For those elements that are relevant to your business, it’s a good idea to keep them in mind as you write. Your target’s location, for example, will affect the type of language and colloquialisms that they use and are used to hearing day-to-day. Different areas might have entirely different terms for things, places and people that you make reference to. For example, depending on which region of the country you happen to be in, soft drinks might be referred to as “pop,” “soda,” or “coke.”
If you use a term or a phrase that your target can’t relate to (whether it’s referencing “pop” on the East Coast or a musical group that broke up before your audience was born), you’re likely to turn them right off.
Conversely, you may find that your target’s societal/cultural background allows you to write in a way that’s likely to resonate with them. In examining how men and women respond differently to ads, for example, women tend to prefer rich detail and emotional appeals while men respond more to simplicity and functionality.

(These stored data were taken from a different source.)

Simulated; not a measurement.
{"formula": "VCrCo", "space_group": "P4/nmm", "property": "orbital make-up of the electronic states", "method": {"name": "r²SCAN, with Löwdin's projections of the states", "program": "our DFT code", "known_error": "In our tests on 61 crystals, our DFT code and VASP agreed within 0.05 eV on a centre and 1 point on a share nine times in ten, but another choice of orbitals often changes a share by 10 to 60% of itself, and typically moves a centre by 0.1 eV, or by 0.3 for an early metal's d and 0.7 for a metal's p."}, "notes": ["Our DFT code projects the states on free atoms' orbitals, made orthogonal by Löwdin's method, and our own script averages over energy, so counts and shares are approximate.", "A shell's centre is the mean energy of the middle 80% of its filled states, over all its element's atoms, and its marks are the means around their 10% and 90% points. Its count includes its share of the bonds, so a formally empty shell has one too.", "Energies are from the Fermi level, and states are counted down to −12 eV, or −17 for V 3d and Cr 3d. A shell may have gaps between its marks, so its centre is a mean and needn't be a level. Weight in a distant band can pull a mark far out, and the centre too.", "Densities of states are of both spins, and are converged to about 5%, except beside narrow peaks and in dips. Those at the Fermi level are averaged over about 0.1 eV, so beside a steep edge they take in its tail.", "The rest of the states lies in shells that aren't named, such as most elements' outer s, or in no orbital, as between the atoms. Most metals' empty p shells aren't projected on, so their neighbours' counts and shares take in part of that weight.", "The remaining notes are on the crystal's structure and ground state.", "r²SCAN puts the magnetic metals Cr, Fe and Co too low in energy beside many of their compounds, so one that has been made can seem unstable, most of all where that element is among its competing phases.", "r²SCAN can give a metal moments that are too large, or that the real one lacks, and can choose the wrong order."], "values": {"filled_shells": {"V 3d": {"electrons_per_atom": 3.9, "centre_eV": -2.43, "lower_mark_eV": -4.3, "upper_mark_eV": -0.9}, "Cr 3d": {"electrons_per_atom": 5.1, "centre_eV": -2.4, "lower_mark_eV": -3.9, "upper_mark_eV": -1.2}, "Co 3d": {"electrons_per_atom": 7.7, "centre_eV": -3.16, "lower_mark_eV": -4.8, "upper_mark_eV": -1.4}}, "states_at_the_fermi_level_per_eV_per_atom": 0.74, "mean_states_per_eV_per_atom_in_ranges_from_the_fermi_level": {"−1.5 to 0 eV": 0.72, "−0.3 to 0 eV": 0.47, "0 to 0.3 eV": 1.09, "0 to 1.5 eV": 1.44}, "shares_at_the_fermi_level_percent": {"Co 3d": 42, "V 3d": 33, "Cr 3d": 15, "the rest": 10}, "states_at_the_fermi_level_per_eV_per_atom_of_its_element": {"V 3d": 0.72, "Cr 3d": 0.33, "Co 3d": 0.93}}, "structure": {"origin_choice": 2, "cell": {"a": 2.912, "c": 8.61}, "sites": [["V", "2c", 0.25, 0.25, 0.2402], ["Cr", "2c", 0.25, 0.25, 0.5836], ["Co", "2c", 0.25, 0.25, 0.9156]], "relaxed_in": "r²SCAN", "starting_structure": "a calculated one from the Alexandria database"}, "ground_state": {"method": "r²SCAN", "program": "our DFT code", "energy_above_hull_meV_per_atom": 71, "magnetic_order": "antiferromagnetic"}, "notes_on_the_results": {"notes": ["Within 1.5 eV of the Fermi level the density of states, per eV and atom and averaged over about 0.1 eV, is highest (1.99) at +1.25 eV. Within 1.5 eV of the Fermi level it is lowest (0.35) at −0.65 eV."]}, "run_times": {"this_property": ["Our DFT code, r²SCAN single point with density of states (12 atoms, 432 k-points, 1,936-point k-mesh for the density of states, spin-polarised): 37 s on 16 vCPUs (AMD EPYC)."]}}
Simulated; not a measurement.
{"formula": "FeV2S4", "space_group": "P1", "property": "band gap", "method": {"name": "HSE06, without phonons or spin–orbit coupling", "program": "dft", "known_error": "In our tests on 44 magnetic insulators of 3d metals, HSE06 missed the measured gap, mostly an edge of absorption, by 0.7 eV on average, and was usually too wide."}, "notes": ["The least direct gap is taken within one spin.", "HSE06's band edges were sought on its k-mesh, at points where the ground state's bands lie at or near their edges, and where its own levels pointed to a narrower gap. So a place that symmetry doesn't fix is usually taken from those bands, and is only rough.", "HSE06 can open a false gap in a magnetic chalcogenide, pnictide or intermetallic compound of V, Cr, Fe, Co or Ni that is really a metal, or make a real gap far too wide: in one of our tests three times the measured one.", "Coordinates of k are in the reciprocal axes of the conventional cell.", "The remaining notes are on the crystal's structure and ground state.", "r²SCAN's large moments can open a gap in a chalcogenide or pnictide of Fe, Co or Ni that is really a metal, as FeSe is, though a real gap may also be over twice as wide.", "r²SCAN can choose the wrong magnetic order, or give one to a crystal that really has none."], "caution": "The crystal's structure or ground state is in some doubt; see the notes after the results.", "structure": {"cell": {"a": 6.503, "b": 6.695, "c": 11.966, "alpha": 88.64, "beta": 89.22, "gamma": 63.08}, "sites": [["Fe", "1a", 0, 0, 0], ["Fe", "1a", 0.0322, 0.4452, 0.2296], ["Fe", "1a", 0.2901, 0.1851, 0.4856], ["Fe", "1a", 0.5468, 0.9078, 0.7523], ["V", "1a", 0.0512, 0.8993, 0.4809], ["V", "1a", 0.2613, 0.7082, 0.2394], ["V", "1a", 0.301, 0.6516, 0.7245], ["V", "1a", 0.5123, 0.4619, 0.4904], ["V", "1a", 0.5495, 0.3925, 0.9745], ["V", "1a", 0.7637, 0.2236, 0.7411], ["V", "1a", 0.778, 0.6958, 0.9752], ["V", "1a", 0.8072, 0.1379, 0.2267], ["S", "1a", 0.1452, 0.5508, 0.5671], ["S", "1a", 0.1579, 0.0425, 0.6508], ["S", "1a", 0.16, 0.5658, 0.0656], ["S", "1a", 0.1705, 0.0585, 0.155], ["S", "1a", 0.4021, 0.3, 0.8158], ["S", "1a", 0.3951, 0.7887, 0.9026], ["S", "1a", 0.4144, 0.3198, 0.3174], ["S", "1a", 0.4144, 0.8109, 0.3994], ["S", "1a", 0.6522, 0.537, 0.1455], ["S", "1a", 0.6486, 0.0485, 0.0672], ["S", "1a", 0.6635, 0.0751, 0.5711], ["S", "1a", 0.6655, 0.5684, 0.6483], ["S", "1a", 0.897, 0.7982, 0.3184], ["S", "1a", 0.9043, 0.2882, 0.3981], ["S", "1a", 0.917, 0.8285, 0.8167], ["S", "1a", 0.9087, 0.3273, 0.8974]], "relaxed_in": "r²SCAN", "starting_structure": "a calculated one from the Alexandria database"}, "values": {"band_gap_eV": 1.21, "gap_type": "between opposite spins", "valence_top_at": "zone-boundary point k = (0, 0.5, 0)", "conduction_bottom_at": "zone-boundary point k = (0.5, 0.5, 0)", "least_direct_gap_eV": 1.3, "least_direct_gap_at": "near k = (0.31, 0.53, 0.27)"}, "ground_state": {"method": "r²SCAN", "program": "dft", "energy_above_hull_meV_per_atom": 22, "band_gap_eV": 0.12, "magnetic_order": "ferrimagnetic"}, "notes_on_the_results": {"notes": ["The valence top is in the spin of the positive moments, and the conduction bottom in the other.", "The remaining notes are on the crystal's structure and ground state.", "The crystal's relaxation moved far from the starting structure."]}, "run_times": {"this_property": ["HSE06 single point with band energies (28 atoms, 18 k-points, bands at 8 k-points, spin-polarised): 3.3 min on 16 vCPUs (AMD EPYC)."]}}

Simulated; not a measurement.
{"formula": "La3MgIr2", "space_group": "Ibam", "property": "core-level shift in X-ray photoemission", "of": {"line": "Mg 2p", "reference": "magnesium, in space group 194"}, "method": {"name": "r²SCAN without spin–orbit coupling, with a core electron lifted to the Fermi level on one atom in a supercell of 48 atoms, and the valence electrons relaxed (ΔSCF). Our own script subtracts the reference crystal's result", "program": "VASP 6.6.1", "known_error": "In our tests on 43 lines of metals it missed the measured shifts by 0.3 eV on average, and Pd's and Pt's in intermetallics were about 0.6 too high."}, "notes": ["A positive shift is a higher binding energy than the reference's. The initial-state part is from the level's depth in the ground state, and the screening part is positive where the hole is screened less well than in the reference. Satellites, vibrations and surfaces are left out.", "The level's depth is from the crystal's own cell, and the screening part from two runs of the supercell with the same settings, with the hole and without. There the hole's atom is a species of its own, and the others may have softer PAW files.", "The reference was calculated at its measured structure."], "values": {"binding_energy_from_the_fermi_level_eV": 49.2, "binding_energy_shift_eV": -0.3, "initial_state_part_eV": -0.44, "screening_part_eV": 0.14, "counted_from": "the Fermi level", "reference_counted_from": "the Fermi level"}, "structure": {"cell": {"a": 6.814, "b": 13.581, "c": 7.312}, "sites": [["La", "4a", 0, 0, 0.25], ["La", "8g", 0, 0.2771, 0.25], ["Mg", "4d", 0.5, 0, 0], ["Ir", "8j", 0.2176, 0.136, 0]], "relaxed_in": "r²SCAN", "starting_structure": "a calculated one from the Alexandria database"}, "ground_state": {"method": "r²SCAN", "program": "our DFT code", "energy_above_hull_meV_per_atom": 7, "magnetic_order": "none"}, "run_times": {"this_property": ["VASP, r²SCAN ground state with its core levels, 2 runs: 19 s (2 atoms, 5,733 k-points) and 6.8 min (12 atoms, 256 k-points) on 16 vCPUs (AMD EPYC).", "VASP, r²SCAN ΔSCF core-level binding energy from a ground state and a core-hole run, 2 runs: 2.1 min (36 atoms, 48 k-points) and 27 min (48 atoms, 32 k-points) on 16 vCPUs (AMD EPYC).", "Together these used 9.5 vCPU-hours.", "Its runs, timed or not, include those on its reference."]}}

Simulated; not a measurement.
{"formula": "ZrFePd6", "space_group": "P4/mmm", "property": "magnetic ground state among collinear orders", "method": {"name": "r²SCAN", "program": "dft", "known_error": "On metals of V to Ni other than oxides and halides in our tests, it told rightly whether a magnet has a net moment or is an antiferromagnet in 82 of 96, made strong magnets' net moments 14% too large on average, and gave moments to 13 of 22 that have no magnetic order. Its competing phases and elements may have used any of our builds. Put on one zero, their energies agreed within 0.13 meV per atom in nine of ten, but about one magnetic run in fifty ended in another state."}, "notes": ["The moments are spins alone, and a site's is that within a sphere whose radius is about 0.4 of its atom's shortest bond.", "A label such as Pd1 counts that element's sites, in the structure's order.", "Moments that are too large can reverse the polarisation's sign, as they do in iron.", "In our tests r²SCAN made most magnetic metals' net moments too large, a few by over half. A weak moment can be several times too large, and even a large one may not be real."], "caution": "Some of these results are doubtful; see the notes after them.", "structure": {"cell": {"a": 3.943, "c": 7.833}, "sites": [["Zr", "1a", 0, 0, 0], ["Fe", "1b", 0, 0, 0.5], ["Pd", "1c", 0.5, 0.5, 0], ["Pd", "1d", 0.5, 0.5, 0.5], ["Pd", "4i", 0, 0.5, 0.2575]], "relaxed_in": "r²SCAN", "starting_structure": "a calculated one from the Alexandria database"}, "values": {"magnetic_order": "ferromagnetic", "kind_of_order_is_decided_in_this_method": true, "net_moment_μB_per_formula_unit": 4.5, "magnetisation_T": 0.43, "site_moments_μB": {"Fe": 3.67, "Pd1": 0.06, "Pd2": 0.26, "Pd3": 0.15}, "spin_polarisation_at_fermi_level_percent": -11, "list_of_orders": [{"order": "parallel spins", "energy_meV_per_magnetic_atom": 0}, {"order": "spins opposed in half of the Fe–Fe pairs at 3.95 Å and none at 7.82 Å", "energy_meV_per_magnetic_atom": 13.6}, {"order": "spins opposed in 1/4 of the Fe–Fe pairs at 3.95 Å and none at 7.82 Å", "energy_meV_per_magnetic_atom": 22}, {"order": "spins opposed in half of the Fe–Fe pairs at 3.95 Å and all at 7.82 Å", "energy_meV_per_magnetic_atom": 25}, {"order": "spins opposed in all of the Fe–Fe pairs at 3.95 Å and none at 7.82 Å", "energy_meV_per_magnetic_atom": 31}]}, "ground_state": {"method": "r²SCAN", "program": "dft", "energy_above_hull_meV_per_atom": 0}, "notes_on_the_results": {"notes": ["By their coarse meshes of k-points, the list's energies can be several meV off.", "The polarisation is averaged over about 0.1 eV, and is negative since it favours the minority spin.", "This is the lowest state found from eight collinear starts. The list's distances and energies, per Fe, are from rougher runs with fewer k-points, on the structure relaxed from parallel spins. With the two compared states relaxed and with the full k-points, the best other state lies 15.1 meV per Fe higher. The list leaves out further states, from +34 up."]}}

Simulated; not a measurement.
{"formula": "ScAlGe", "space_group": "Cmcm", "property": "relaxed structure and formation energy", "method": {"name": "r²SCAN", "program": "dft", "known_error": "On alloys and other crystals with few anions or none in our tests, it missed measured formation enthalpies by 0.05 eV per atom and volumes by 1.5% on average."}, "notes": ["A learned potential took the relaxation's first steps, and DFT finished it. No distortion of lower symmetry was looked for, except any that an order of spins or orbitals brings, so the crystal may be unstable against one.", "The hull is built from a list of measured and predicted phases of these elements, in the same method. Most of those were relaxed by a learned potential and then loosely by DFT, which in a few left the potential's cell as it was.", "In our tests the cohesive energies of 22 transition metals missed by 0.4 eV per atom on average, and a compound carries its elements' errors in proportion.", "The states at the Fermi level are averaged over about 0.1 eV.", "The formation energy is relative to hcp Sc (ferromagnetic in r²SCAN, unlike the real metal; the moments lower it by about 40 meV per atom), fcc Al and diamond Ge."], "values": {"formation_energy_eV_per_atom": -0.639, "energy_above_hull_meV_per_atom": 0, "cohesive_energy_eV_per_atom": 4.47, "band_gap_eV": 0.0, "states_at_fermi_level_per_eV_per_atom": 0.31, "unenhanced_sommerfeld_coefficient_mJ_per_K2_per_mol_of_atoms": 0.73, "density_g_per_cm3": 4.48, "volume_Å3_per_atom": 17.87, "magnetic_order": "none", "dimensions_of_bonding": 3, "is_polar": false, "nearest_neighbours_Å": {"Al–Ge": 2.66, "Sc–Ge": 2.77}, "neighbours": {"Sc": "5 Ge (2 at 2.77, 2 at 2.85 and 1 at 3.00 Å), 6 Al (4 at 3.03 and 2 at 3.40 Å) and 4 Sc at 3.60 Å", "Al": "4 Ge at 2.66 Å, 2 Al at 2.76 Å and 6 Sc (4 at 3.03 and 2 at 3.40 Å)", "Ge": "4 Al at 2.66 Å and 5 Sc (2 at 2.77, 2 at 2.85 and 1 at 3.00 Å)"}, "shortest_distances_of_other_pairs_Å": {"Ge–Ge": 3.58}, "lowest_mixture_of_other_formulas": [{"formula": "Sc3Al2Ge4", "space_group": "C2/m", "share_of_atoms": 0.5, "formation_energy_eV_per_atom": -0.613, "structure_is_from": "Alexandria"}, {"formula": "Sc2AlGe2", "space_group": "P4/mbm", "share_of_atoms": 0.278, "formation_energy_eV_per_atom": -0.729, "structure_is_by_analogy": true}, {"formula": "ScAl3", "space_group": "Pm-3m", "share_of_atoms": 0.222, "formation_energy_eV_per_atom": -0.481, "structure_is_from": "the Materials Project"}], "energy_above_that_mixture_meV_per_atom": -23}, "structure": {"cell": {"a": 3.92, "b": 9.923, "c": 5.513}, "sites": [["Sc", "4c", 0, 0.3127, 0.25], ["Al", "4a", 0, 0, 0], ["Ge", "4c", 0, 0.6154, 0.25]], "relaxed_in": "r²SCAN", "before_relaxation": {"source": "a calculated one from the Materials Project", "space_group": "Cmcm", "cell": {"a": 3.914, "b": 9.954, "c": 5.513}, "sites": [["Sc", "4c", 0, 0.3122, 0.25], ["Al", "4a", 0, 0, 0], ["Ge", "4c", 0, 0.6146, 0.25]]}}, "notes_on_the_results": {"notes": ["Another structure of this formula, one from Alexandria in space group I4/mmm, lies 6 meV per atom above the crystal.", "The relaxed crystal is itself among the listed phases, one from the Materials Project, and the Materials Project or the COD lists a sample in its space group.", "No lower state came from starting with parallel spins."]}, "run_times": {"relaxation_and_ground_state": ["r²SCAN single point, 5 runs (6 atoms): from 4 s (320 k-points, light settings) to 23 s (320 k-points, spin-polarised, light settings) on 4 vCPUs, summing to 53 s.", "r²SCAN relaxation (6 atoms, 384 k-points, 5 steps): 27 s on 4 vCPUs (AMD EPYC).", "r²SCAN single point with band energies (6 atoms, 400 k-points, bands at 333 k-points): 8 s on 16 vCPUs (AMD EPYC).", "Together these used 7.5 vCPU-minutes."]}}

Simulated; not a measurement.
{"formula": "K4SeS", "space_group": "R-3m", "property": "relaxed structure and formation energy", "method": {"name": "r²SCAN+rVV10", "program": "dft"}, "notes": ["A learned potential took the relaxation's first steps, and DFT finished it. No distortion of lower symmetry was looked for, except any that an order of spins or orbitals brings, so the crystal may be unstable against one.", "The hull is built from a list of measured and predicted phases of these elements, in the same method. Most of those were relaxed by a learned potential and then loosely by DFT, which in a few left the potential's cell as it was.", "A label such as K1 counts that element's sites, in the structure's order.", "The formation energy is relative to bcc K, trigonal Se and orthorhombic S₈.", "The gap in r²SCAN+rVV10 is typically 20 to 30% too narrow, by our tests."], "structure": {"cell": {"a": 5.299, "c": 25.955}, "sites": [["K", "6c", 0, 0, 0.1275], ["K", "6c", 0, 0, 0.3775], ["Se", "3a", 0, 0, 0], ["S", "3b", 0, 0, 0.5]], "relaxed_in": "r²SCAN+rVV10", "before_relaxation": {"source": "a calculated one from the Alexandria database", "space_group": "R-3m", "cell": {"a": 5.368, "c": 26.372}, "sites": [["K", "6c", 0, 0, 0.1279], ["K", "6c", 0, 0, 0.3781], ["Se", "3a", 0, 0, 0], ["S", "3b", 0, 0, 0.5]]}}, "values": {"formation_energy_eV_per_atom": -1.279, "energy_above_hull_meV_per_atom": 2, "cohesive_energy_eV_per_atom": 2.86, "band_gap_eV": 2.52, "gap_is_direct": false, "least_direct_gap_eV": 2.58, "density_g_per_cm3": 2.11, "volume_Å3_per_atom": 35.06, "magnetic_order": "none", "dimensions_of_bonding": 3, "is_polar": false, "nearest_neighbours_Å": {"K–S": 3.18, "K–Se": 3.27}, "neighbours": {"K1": "3 S at 3.22 Å and 1 Se at 3.31 Å [KS₃Se tetrahedron]", "K2": "1 S at 3.18 Å and 3 Se at 3.27 Å [KSSe₃ tetrahedron]", "Se": "8 K (6 at 3.27 and 2 at 3.31 Å) [SeK₈ cube]", "S": "8 K (2 at 3.18 and 6 at 3.22 Å) [SK₈ cube]"}, "shortest_distances_of_other_pairs_Å": {"K–K": 3.67}, "lowest_mixture_of_other_formulas": [{"formula": "K2S", "space_group": "Fm-3m", "share_of_atoms": 0.5, "formation_energy_eV_per_atom": -1.27, "structure_is_from": "the Materials Project"}, {"formula": "K2Se", "space_group": "Fm-3m", "share_of_atoms": 0.5, "formation_energy_eV_per_atom": -1.292, "structure_is_from": "the Materials Project"}], "energy_above_that_mixture_meV_per_atom": 2}, "notes_on_the_results": {"notes": ["Another structure of this formula, one from OQMD in space group P4/mmm, lies 1 meV per atom above the crystal, which counts as a tie, and has nearly the same volume.", "No moments survive from a start with parallel spins.", "The band gap is indirect, from the zone-boundary point k = (0, 0.5, 1) to Γ. The least direct gap lies at Γ. Here k is in the reciprocal axes of the conventional cell."], "on_the_method": {"known_error": "On compounds with a large volume per atom in our tests, it missed measured formation enthalpies by 0.06 eV per atom and volumes by 1.7% on average. Its competing phases and elements may have used any of our builds. Put on one zero, their energies agreed within 0.13 meV per atom in nine of ten, but about one magnetic run in fifty ended in another state."}}, "run_times": {"relaxation_and_ground_state": ["The learned potential PET-MAD, first guess at the structure, which DFT may not use (6 atoms): 11 s on 4 vCPUs (AMD EPYC).", "r²SCAN+rVV10 single point (6 atoms, 49 k-points, spin-polarised): 10 s on 4 vCPUs (Intel Xeon).", "r²SCAN+rVV10 relaxation (6 atoms, 49 k-points, 5 steps): 10 s on 4 vCPUs (Intel Xeon).", "r²SCAN+rVV10 relaxation (6 atoms, 196 k-points, 2 steps): 9 s on 16 vCPUs (Intel Xeon).", "r²SCAN+rVV10 single point with band energies, 2 runs (6 atoms, 49 k-points): 5 s (bands at 9 k-points) and 11 s (bands at 36 k-points) on 4 vCPUs (Intel Xeon).", "Together these used 5.5 vCPU-minutes."]}}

Be careful, however, not to resort to overgeneralized stereotypes. Your Texas-based audience might not appreciate you writing with a thick Southern drawl and making frequent references to country music, guns and cowboy boots; that’s a characterization that doesn’t apply to many Texans, who will likely find this sort of writing quite offensive. Make sure your copywriting is informed by true market research and not just your own preconceptions.
Knowledge and education level
How much education has your target received, and how much do they know about the product, service or business you’re writing about? This is one of the most important things to keep in mind because it directly informs the type of information your ad or document should include.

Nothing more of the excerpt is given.